For hints on understanding the star map, please click here.
His stars form a sort of T-shape, the brightest being Mirfak, at the centre of the crossbar of the T. At the bottom of the T is the star Algol, aka the Demon Star. This marks the head of Medusa, which Perseus carries on his belt as an awful warning to other ugly women not to start getting ideas. This is a very famous star, because it is one of the first variable stars to be discovered. Every few days it dips in brightness as a result of a dimmer star in orbit around it hiding it from view, so we mostly see the dimmer one for a few hours. You might think that if stars are made of gas the brighter one would still shine through the dimmer one, but there's so much gas in a star that this doesn't happen.
These dips – known as minima – happen every 2 days 21 hours so you might think you'd see Algol looking faint quite often. But if you want to see one at a sensible time in the evening there are only about one or two each month which you will see. Sky and Telescope magazine have an online calculator which you can use to see when there will next be one at a suitable time for observation.

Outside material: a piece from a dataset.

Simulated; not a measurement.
{"formula": "K2MgF4", "space_group": "I4/mmm", "property": "spin–orbit splittings at the band edges", "method": {"name": "r²SCAN with spin–orbit coupling", "program": "dft", "known_error": "In our tests on 11 semiconductors with no atom heavier than tellurium, r²SCAN's split-off energies were typically 5% under the measured ones (in Carrier and Wei, arXiv:cond-mat/0403409), while its gaps are usually too narrow, and its spin splittings have had only one test against measurement (Sakano et al., arXiv:1205.3005)."}, "notes": ["The bands, and so the gap, were made self-consistent with spin–orbit coupling, with no atom moved.", "The crystal has an inversion, which with time reversal keeps every level twofold, so no band's spins are split.", "Coordinates of k are in the reciprocal axes of the conventional cell.", "The remaining notes are on the crystal's structure and ground state.", "The gap of a halide in r²SCAN is typically 25 to 35% too narrow, by our tests."], "values": {"r²SCAN_gap_without_the_coupling_eV": 7.5, "r²SCAN_gap_with_the_coupling_eV": 7.5, "valence_top_at": "zone-boundary point k = (0.5, 0.5, 0)", "conduction_bottom_at": "Γ", "valence_spin_splitting_meV": 0, "valence_spin_splitting_coefficient_α_eV_Å": 0, "conduction_spin_splitting_meV": 0, "conduction_spin_splitting_coefficient_α_eV_Å": 0}, "structure": {"cell": {"a": 3.959, "c": 13.126}, "sites": [["K", "4e", 0, 0, 0.3524], ["Mg", "2a", 0, 0, 0], ["F", "4c", 0, 0.5, 0], ["F", "4e", 0, 0, 0.1522]], "relaxed_in": "r²SCAN", "starting_structure": "a calculated one from the Materials Project"}, "ground_state": {"method": "r²SCAN", "program": "dft", "energy_above_hull_meV_per_atom": 0, "magnetic_order": "none"}, "notes_on_the_results": {"notes": ["Without the coupling, neither edge is a threefold level that lies clear of the other bands, so no split-off energy is given."]}, "run_times": {"this_property": ["r²SCAN+SOC single point with band energies (7 atoms, 100 k-points, with a search for the band edges over many further k-points): 7 s on 16 vCPUs (AMD EPYC)."]}}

There are some nice star clusters in Perseus, including one BOGOF – that's Buy One Get One Free. This is the Double Cluster, at the top right of the constellation, and you don't need much imagination to work out from the name that there are two star clusters side by side. They are rich in faint stars and though they're visible from city skies using binoculars you get the best views from darker skies and with either high-power binoculars or a small telescope magnifying only about 25 times, so that you get both clusters in the same field of view. With large telescopes you can usually only see one at a time.
Another cluster, M34, near Algol, is a little larger than either member of the double cluster, but has fewer stars. And NGC 1528 is smaller and has fewer stars but still worth a look. With all these clusters, you have to hold binoculars really steady to see the individual stars.
If you want a really bright cluster, there's one in Perseus that many people overlook. It's the one surrounding Mirfak, and it's a really lovely sight in binoculars. It's known as the Alpha Persei Cluster, and although the stars are quite widely scattered they really are a cluster. Look for an S-shape of faint stars winding away from Mirfak.